Tuesday, June 18, 2019

Are People Aware of Mexico's Economic Impact?

John Hyatt, a former student who is now a business consultant in Mexico, pointed this Economist article out to me. It looks at the role of Canadian and Mexican lobbying in the United States to emphasize the impact of Trump's policies (e.g. tariffs) on their districts. Here is an eye-opening sentence:

Most American lawmakers are said to be surprised when told how much trade their district does across the Mexican and Canadian borders.
I would say this is hard to believe, but we should know better. This is Congress we're talking about. The magnitude of Mexico's economic impact on  the United States has been reported endlessly, but people still have a difficult time pinpointing how it affects the specific places they live. This is the same dynamic as immigration. Immigrants impact our lives in a direct but often invisible way that people either don't realize or don't want to realize.
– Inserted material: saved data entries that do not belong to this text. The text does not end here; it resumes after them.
DFT results

At the rev-vdW-DF2 level, tetragonal tin(II) oxide shows a computed E_gap of 0.21 eV. In experiments on it, the band gap is 0.7 eV (indirect, optical absorption).
According to vdW-DF-C09, a neutral rhenium antisite on the molybdenum site (site 1 of 2) in WMo2ReS8 [Pmm2] (24-atom simulation cell) has a N(E) within ~0.4 eV of EF of 0.224 states/eV per atom.
At the BLYP level, a (001) slab of NiCu4 (roughly 11 Å in thickness, corresponding to a {311} face of the cubic parent) shows a work function φ of 4.05 eV.
According to AM05, a magnesium atom occupying an aluminum lattice site in Ga2Al2SbAs3 [Fmm2] (substituted fraction x = 1/8) has a computed largest energy gap near the Fermi level of 0.670 eV and a computed HOMO-LUMO gap of 0.000 eV.
According to PBE0, LiSbSn2O6 [R3] has a computed E_gap of 3.11 eV.
At the LDA level, Cd6SeSTe4 [Cm] shows a hole conductivity effective mass (directional harmonic mean) of 0.122 mₑ.
At the PBEsol level, the (010) surface of Zr3CN2 [Immm] (d_slab = 9.3 Å) shows a N(E) within ~0.2 eV of EF of 0.243 states/eV per atom.
At the PBE level, the (001) surface of germanium (11.5 Å layer with hydrogen surface passivation) shows a slab thickness between the outermost non-H nuclei of 9.966 Å and a minimum pair distance r_min (H atoms omitted) of 2.473 Å.
According to r2SCAN+D3(BJ), a 2D form of Si3GeC2O4 [C2] (1-layer slab) has a heat of formation of -1.47 eV/atom.
At the PBEsol level, a nitrogen atom occupying an oxygen lattice site (site 12 of 12) in Sb2WO6 [P-1] (substituted fraction x = 1/24) shows a cell length a of 7.425 Å, a cell length b of 7.462 Å, a unit-cell parameter c of 10.37 Å, an average distance from the dopant site to its nearest neighbor of 1.800 Å and a volumetric strain based on volume per atom of -0.507 %.
According to PBE, a (11-20) slab of molybdenum mononitride (approx. thickness 9 Å, Nb instead of the outermost Mo) has a N(E) within ~0.2 eV of EF of 0.650 states/eV per atom.
According to r2SCAN+rVV10, the (001) surface of CoWP [Pnma] (d_slab = 6.7 Å) has a work function φ of 4.38 eV.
With DFT (r2SCAN), we obtain for Li3LuS3 (space group R-3) a volume of 18.6 Å³ per atom.
With r2SCAN+rVV10, we obtain for full-Heusler BiAuSr₂ a volume of 30.9 Å³ per atom.
With DFT (r2SCAN), we obtain for Sn₆Fe₆Hf (space group P6/mmm) a volume of 17.0 Å³ per atom.
Calculations on AlSrGe₃ (space group I4mm) with DFT (r2SCAN) yield a volume of 22.1 Å³ per atom.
Calculated properties

| crystal | symmetry | system | functional | calculated largest spacing between adjacent energy levels near the Fermi level [eV] | calculated ε(lowest unoccupied) − ε(highest occupied) [eV] | measured |
|---|---|---|---|---|---|---|
| Cd6S5Se | C222 | P_S center (site 2 of 3), site fraction 1/10 | r2SCAN+D3(BJ) | 1.156 | 0.000 | - |
| Zn2BiVO6 | P-1 | - | HISS | 4.846 | 4.846 | band gap 2.4 eV (powder, diffuse reflectance) |
| ScAuSnS2Se | Cmcm | Cl substituting for Se, 1 in 6 | MS-PBEl | 0.308 | 0.000 | - |
| B-Ta2O5 | C2/c | - | DFT-HSE06 | 4.730 | 4.730 | Ta2O5 (phase not stated): band gap 3.85 eV (crystalline) |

Simulation summary

r2SCAN gives the zinc beryllium chloride ZnBeCl4 [I-4] an e_33,max of 0.11 C/m2, a piezoelectric charge coefficient d_33 along the direction of its maximum of 4.8 pC/N, a largest g_33 over all crystal orientations of 113.3 mV m/N, a max. piezoelectric shear coefficient d_shear of 17.3 pC/N, a hydrostatic piezoelectric strain constant of 0.0 pC/N and a maximum thickness-extensional electromechanical coupling k_t² of 0.8 %.
r2SCAN gives KI2O5F [Pc] an e_33,max of 1.74 C/m2, a piezoelectric charge coefficient d_33 along the direction of its maximum of 60.4 pC/N, a largest g_33 over all crystal orientations of 417.7 mV m/N, a max. piezoelectric shear coefficient d_shear of 82.3 pC/N, a hydrostatic piezoelectric strain constant of 31.1 pC/N and a maximum thickness-extensional electromechanical coupling k_t² of 34.5 %.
[HISS] MoCoP (Pnma, No. 62), (1 0 0)-oriented surface, thickness t = 5.7 Å: theoretical bandgap energy = 0.00 eV
[DFT-HSE06] LiHSe (Cc), S substituting for Se, 1 in 24: a = 5.853 angstrom, b-axis lattice constant = 5.861 angstrom, c-axis lattice parameter = 6.383 angstrom, avg. dopant–NN distance = 1.345 angstrom, relative change in volume per atom = -0.617 %
[DFT (LDA)] C15 TiCo2 (Fd-3m, No. 227), Nb-for-Co substitution, 1/16 substitution (remark: doubtful: it includes the strain energy of another functional's geometry): energy of substitution = 0.92 eV
[r²SCAN0] EuFCl (P4/nmm, No. 129): theoretical largest spacing between adjacent energy levels near the Fermi level = 3.665 eV, theoretical HOMO-LUMO energy gap ΔEHL = 3.665 eV, maximum spin magnetic moment on a single atom = 6.664 μB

Formula; Space group; Case; Method; Remark; Result; expt.
MoNbSi; P6̄2m, no. 189; -; DFT-PBEsol; -; formation enthalpy -0.60 eV per atom; -
CSi₁₃; R3m, no. 160; -; DFT (r2SCAN); -; formation enthalpy 0.14 eV per atom; -
GaRbC₂O₆; R3̄, no. 148; -; DFT-PBEsol; -; incompressibility 61 GPa; -
SnKS₃; P1̄, no. 2; -; WC; -; formation enthalpy -0.77 eV per atom; -
Al4P2AsSb; Amm2; +0.75% biaxial strain in the (001) plane; DFT (r2SCAN); -; "longest P–X distance (X = first-shell neighbor) 2.451 Å; strain component in the direction normal to (001) -0.724 %"; -
Ti₂ScNaO₆; R3, no. 146; -; DFT-PBEsol; -; ε_s 34.4; -
wurtzite GaP; -; pressurized to 1.5 GPa; RS-DDH; -; computed band gap 2.14 eV; GaP (wurtzite, P63mc): band gap 2.13 eV (nanostructure, 4 K)
Zn2Ga; P-3m1; -; hybrid DFT (HSE06); -; computed band gap 0.00 eV; -
Hf3SSe4Te; P3m1; -; HSE06+D3(BJ); -; formation enthalpy -1.49 eV per atom; -
Al2TiO5; Cmcm; on the lattice of Sc2TiO5; hybrid DFT (HSE06); -; computed minimum direct band gap 4.468 eV; -
PtIr₃Mo₄; Fmm2, no. 42; -; PBEsol+DMFT; -; computed band gap 0.00 eV; -
TlRb₃Cl₄; I4/mmm, no. 139; -; PET-OMat-S (machine-learned potential); -; formation enthalpy -1.86 eV per atom; -
TlRuBa₂O₆; Fm3̄m, no. 225; -; hybrid DFT (HSE06); not the ground state; softest optical mode frequency at q = 0 (negative if unstable) -89.30 cm-1; -
Pb₃GeSn₂; P3m1, no. 156; -; MVS; -; average DOS within approximately ±0.2 eV of the Fermi level 0.084 states/eV per atom; -
VAu₃Te₄; P4̄3m, no. 215; -; hybrid DFT (HSE06); doubtful: it includes the strain energy of another functional's geometry; formation enthalpy -0.24 eV per atom; -
AlAu₂La; R3̄m, no. 166; -; PET-OMat-S (machine-learned potential); doubtful: it relaxed to a cell whose proportions differ from the given one's by over 8%; softest optical mode frequency at q = 0 (negative if unstable) 72.84 cm-1; -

Calculated properties

- Ni3Ge, (100) film, about 9 Å thick, with Pd for the outermost Ni: r2SCAN electron work function 4.9 eV
- Co3Ag (P-6m2), Au substituting for Ag, 1 in 9: PBEsol energy of substitution -0.2 eV
- ZrNbAlC(11-20) (P-6m2), film 7.9 angstroms in thickness: LDA (remark: doubtful: it includes the strain energy of another functional's geometry) γ_surf 2.6 J/m^2
- ScIn3GaN5(100) (Imm2), film 3.4 angstroms in thickness: r2SCAN (remark: doubtful: the cells may differ in a second way, such as a distortion that only some of them made, so their differences needn't come from the stated change) theoretical min. direct gap 1.384 eV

Crystal, Space group, System, Method, Remark, Result
CaGeO3 perovskite, Pnma, "O vacancy, site 8d at 0.21 0.54 0.71", HSE, further charges may be stable, (0/2+) charge transition level above the VBM 3.14 eV; (0/2+) charge transition level below the CBM 0.74 eV
scheelite-type LuVO4, "I4_1/a, #88", interstitial vanadium, HSE, -, (4+/5+) charge transition level above the VBM 1.01 eV; (4+/5+) charge transition level below the CBM 3.16 eV; (3+/4+) charge transition level above the VBM 1.14 eV; (3+/4+) charge transition level below the CBM 3.03 eV; (2+/3+) charge transition level above the VBM 1.93 eV; (2+/3+) charge transition level below the CBM 2.24 eV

Simulation summary

Zn47Cr15Zr2N64 (Cm, #8) was studied in HSE, where its computed bandgap equals 2.01 eV.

TPSS run on Pb3Zr2TiO9 (Pm) finished: volume = 14.0 Å³ per atom
rev-vdW-DF2 run on Ga2 Ge1 Te4 (R3m) finished: volume = 27.1 Å³ per atom
PET-OMAD-S+D3(BJ) (machine-learned potential) run on gallium antimonide finished: volume = 27.5 Å³ per atom
SevenNet-l3i5 (machine-learned potential) run on HfZrSi2 (Pmc21), +1.6% biaxial strain in the (010) plane finished: volume = 17.9 Å³ per atom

Computed values

a-InGaZnO4 obtained at a quenching rate of 3 K ps⁻¹, O atom (bonded to 2 In and 2 Zn at 1.97 to 2.22 Å), defect-free, quenched sample 1 / HSE06 on r²SCAN geometries (remark: such values missed their lab check; a learned potential made the glass) / ¹⁷O C_Q 4.07 MHz
isolated neutral S–W atom pair, lowest electronic state found, classical scattering by the repulsive part of the potential, W striking S at rest, by laboratory energy / scalar-relativistic r²SCAN (remark: not checked against measurements) / Sn at 673 eV 687 eV Å² / Sn at 2020 eV 1280 eV Å² / Sn at 6734 eV 2270 eV Å² / Sn at 20203 eV 3490 eV Å²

Calculated properties

Formula; Symmetry; Case; Theory; Remark; Result; lab value
KLiMgTe2; I-4m2; -; r2SCAN; -; CBM effective mass 0.24 m₀; -
Cd2HfO4; C2/m; +1.5% biaxial strain in the (001) plane; LDA; -; "energy relative to the unstrained structure 2.383 meV per atom; average of the two in-plane principal stresses (tension taken as positive) 2.164 GPa"; -
Cs2NaLuF6; Fm-3m; -; PBEsol; -; cell volume per atom 18 Å3/atom; -
Sc3In3BN7; R3m; -; r2SCAN; without LO-TO splitting; ω_max(Γ) 690 1/cm; -
Mg3Sc2Ru; P4/mmm; -; r2SCAN; -; cell volume per atom 21 Å3/atom; -
HgMg4Se2Te3; R3m; -; SevenNet-0 (machine-learned potential); -; cell volume per atom 32 Å3/atom; -
Mg6CdZnTe8; P4/mmm; -; MACE-MPA-0 (machine-learned potential); -; "G_Hill 22.22 GPa; modulus of elasticity (Hill average) 56.82 GPa; C11 73.42 GPa; C12 26.92 GPa; C13 27.30 GPa; C33 75.06 GPa"; -
ZnLaScCd; F-43m; -; HSE06; -; bulk modulus K 58 GPa; -
chalcopyrite CuInSe2; -; -; r2SCAN; -; "cell parameter a 5.803 Å; unit cell dimension c 11.67 Å; density 5.683 g/cc; mean nearest-neighbour (NN) spacing 2.472 Å; shortest In nearest-neighbour distance 2.620 Å; maximum first-shell In–neighbour separation r_max 2.620 Å"; a = 5.79, c = 11.62 Å (chalcopyrite), density = 5.65 g/cm³ (chalcopyrite)
Ra2MgSeO6; Fm-3m; -; PET-MAD-S 1.6 (machine-learned potential); -; wavenumber of the lowest-lying optical phonon at the Brillouin zone centre (negative if imaginary) 112.0 1/cm; -
stannite Cu2CdSnSe4; I-42m; -3.6% biaxial strain in the (100) plane; LDA; -; "energy relative to the unstrained structure 13.07 meV per atom; average of the two in-plane principal stresses (tension taken as positive) -2.526 GPa"; -
TiRh4Zn2Al; P4/mmm; -; r2SCAN; -; "cell parameter a 4.231 Å; unit cell dimension c 6.034 Å; density 9.488 g/cc; mean nearest-neighbour (NN) spacing 2.591 Å"; -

Within r2SCAN+U, TiRuO₄ (space group P2₁/c) is found to have a maximum magnetic moment on an individual atom of 0.98 μB, a J_s of 0.00 T and a FM stabilisation energy against the most favourable competing order of -166 meV per magnetic atom.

Crystal & Space group & System & Theory & Calculated band gap [eV] \\
\hline
lutetium nickel phosphide (LuNiP) & F-43m & (110)-oriented surface, 6.1 Å slab & PBE & 0.0 \\
hafnium tungsten oxide (HfWO₅) & Pm & - & HSE06 & 2.0 \\
ZrNb2 & P-6m2 & - & LAK & 0.0 \\
thorium ruthenium germanide (ThRu₂Ge₂) & I4/mmm & - & r2SCAN+rVV10 & 0.0 \\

Calculated properties

When monoclinic cesium tetrafluoroarsenite (CsAsF₄) (P2₁) is calculated with DFT-PBE, the ΔE_f is -2.43 eV per atom.
We ran DFT-PBE on hexagonal Tm₂TaOs₃ (P6₃/mmc) (NSP calculation) and found that its mean atomic volume is 18.6 A^3/atom.
When tetragonal thallium dilead pentabromide (TlPb₂Br₅) (I4/mcm) is calculated with r2SCAN+rVV10, the density ρ is 6.89 g/cc, the E_compound − E_competing phases is -13 meV atom⁻¹ and the E_coh per atom is 3.04 eV per atom.
When Cs2MoO4 (Fddd) is calculated with DFT-PBE, the ΔE_f is -2.14 eV per atom. When Cs2MoO4 (Pnma) is measured, the formation enthalpy is -1514 kJ/mol (298.15 K, solution calorimetry).
We ran r2SCAN+rVV10 on K2WCl6 (I4/m) and found that its largest local moment is 1.17 Bohr magnetons, its net magnetization is 0.00 T and its ferromagnetic stabilization energy relative to the lowest competing magnetic order is -9 meV per magnetic atom.
When monoclinic HfZrO₂S₂ (P2₁) is calculated with r2SCAN+rVV10, the net spin moment is 0.00 μB per atom.
When trigonal TlAl₂AsO₆ (P312) is calculated with r2SCAN+rVV10, the G is 38 GPa and the Young modulus is 100 GPa.
We ran DFT-HSE06 on monoclinic Ir₂TeI₄ (Cm) and found that its calculated minimum vertical gap between the valence and conduction bands is 1.87 eV.
When hexagonal NaBaPtH₃ (P6₃/mmc) is calculated with DFT-HSE06, the calculated band gap is 1.85 eV.
When tetragonal Li₅NBr₂ (P4/mmm) is calculated with DFT-PBE, the density ρ is 2.09 g/cc, the E_compound − E_competing phases is 125 meV atom⁻¹ and the E_coh per atom is 2.88 eV per atom.
When orthorhombic CdZnNI (Pnma) is calculated with DFT-r2SCAN, the mean atomic volume is 22.9 A^3/atom.
When orthorhombic Cr₂SiB₂ (Pmmn) is calculated with DFT-r2SCAN, the ΔE_f is -0.29 eV per atom.
When SbTeCl (P3m1) is calculated with diffusion Monte Carlo on cohesion (with LDA's fixed nodes, against r2SCAN+rVV10), the ΔE_coh (DMC − DFT) is -0.19 eV per atom.
We ran r2SCAN+U+rVV10 on rhombohedral CoPtI₆ (R-3) and found that its largest local moment is 2.57 Bohr magnetons, its net magnetization is 0.00 T and its ferromagnetic stabilization energy relative to the lowest competing magnetic order is -4 meV per magnetic atom.
When orthorhombic Li₂CoRhO₄ (Imma) is calculated with r2SCAN+U, the ΔE_f is -1.59 eV per atom.
We ran DFT-PBE on monoclinic Cs₂CrI₄ (P2₁/m) and found that its largest local moment is 3.51 Bohr magnetons, its net magnetization is 0.13 T and its ferromagnetic stabilization energy relative to the lowest competing magnetic order is 0.0 meV per magnetic atom.
We ran DFT-r2SCAN on Ba2Cd3Zn (P21/m) and found that its density ρ is 6.18 g/cc, its E_compound − E_competing phases is 21 meV atom⁻¹, its E_coh per atom is 1.79 eV per atom and its density of states at the Fermi energy is 0.50 per eV per atom.
When FeCo3NiAl3 (R-3m) is calculated with DFT-PBE, the largest local moment is 2.66 Bohr magnetons, the net magnetization is 0.67 T, the Fermi-level spin polarization magnitude is 27 % and the ferromagnetic stabilization energy relative to the lowest competing magnetic order is 39 meV per magnetic atom.
We ran DFT-r2SCAN on monoclinic hafnium titanate (HfTiO₄) (C2/m) and found that its mean atomic volume is 12.7 A^3/atom.
When orthorhombic dilithium cuprate (Li₂CuO₂) (Immm) (double counting: following, kelvin: 600) is calculated with PBEsol+DMFT at 600 K, the proportion of states on the magnetic ions at that gap's poorer edge is 45 %.
We ran DFT-r2SCAN on orthorhombic HoNiGe₃ (Cmmm) and found that its energy released on O₂ uptake is 9.83 eV per molecule and its first-step O₂ uptake by mass is 2.7 %.
We ran r2SCAN+U on Cs5K2Fe2F11 (Cm) and found that its net spin moment is 0.00 μB per atom.
We ran DFT-r2SCAN on Ni2TeSe (P-6m2) and found that its ΔE_f is -0.21 eV per atom.
We ran DFT-r2SCAN on trigonal LiRh₂Al₃ (P-3m1) and found that its net spin moment is 0.00 μB per atom.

First-principles data

Formula & Space group & Theory & Result \\
\hline
Ba$_3$Ge$_2$O$_4$Te$_3$ & R3m & r²SCAN with independent particles and HSE06's gap & IPA optical dielectric constant 4.56; spread in the absorption edge across light polarizations 0.39 eV; maximum theoretical power conversion efficiency (PCE) of a solar absorber layer 500 nm thick 16.2 %; optical absorption coefficient α at 589 nm 0.00 per μm \\
Sr$_2$TiO$_3$(TeO$_3$) & R3 & r²SCAN with independent particles and HSE06's gap & IPA optical dielectric constant 4.44; Abbe number 20.0; spread in the absorption edge across light polarizations 0.02 eV; maximum theoretical power conversion efficiency (PCE) of a solar absorber layer 500 nm thick 0.0 %; optical absorption coefficient α at 589 nm 0.00 per μm \\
{"formula": "AlGeO10Ru2Sr2", "sg": "P2/c", "case": "(100) face", "xc": "r²SCAN", "vacuum work function [eV]": 5.13}
{"formula": "Mn-Ni compound Mn2Ni", "sg": "Pnma", "case": "(001) face", "xc": "r²SCAN", "vacuum work function [eV]": 3.56}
| Crystal | Symmetry | System | Functional | Remark | Density of states within about 0.4 eV of the Fermi level [states/eV per atom] |
|---|---|---|---|---|---|
| TiSnNbS<sub>6</sub> | Cm, monoclinic | Bi<sub>Sn</sub>, Bi doping level: 16.7% | r2SCAN+D3(BJ)+SOC | - | 0.311 |
| ScNb2Si2 | P4/mbm | neutral Nb-on-Sc antisite, 30-atom cell | HSE12+SOC | doubtful | 0.258 |
| MgTi<sub>5</sub>N<sub>6</sub> | C2/m, monoclinic | W<sub>Ti</sub> (site 3 of 3), 1/15 substitution | r2SCAN+SOC | - | 0.302 |
| MgTiAuAg | F-43m, cubic | Ni<sub>Ag</sub>, 1/8 substitution | HSE06 | - | 0.491 |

A lot of this is old fashioned nativism. It simply does not occur to many people--including high elected officials--that they are dependent upon Mexicans for anything. Latin American lobbying is an understudied topic, but it is a critical part of Latin American foreign policy. Here is a news article back in 1993 during the NAFTA negotiations:
The Mexican government has unleashed the most expensive and elaborate foreign lobbying campaign ever undertaken here, hoping to ensure passage of the trade agreement it wants with the United States and Canada, a nonprofit research organization said Thursday.
So Mexico has been lobbying forever, yet its economic impact never fully sinks in. For Mexico, it is a constant (and unending) process of reminding people of what should be obvious.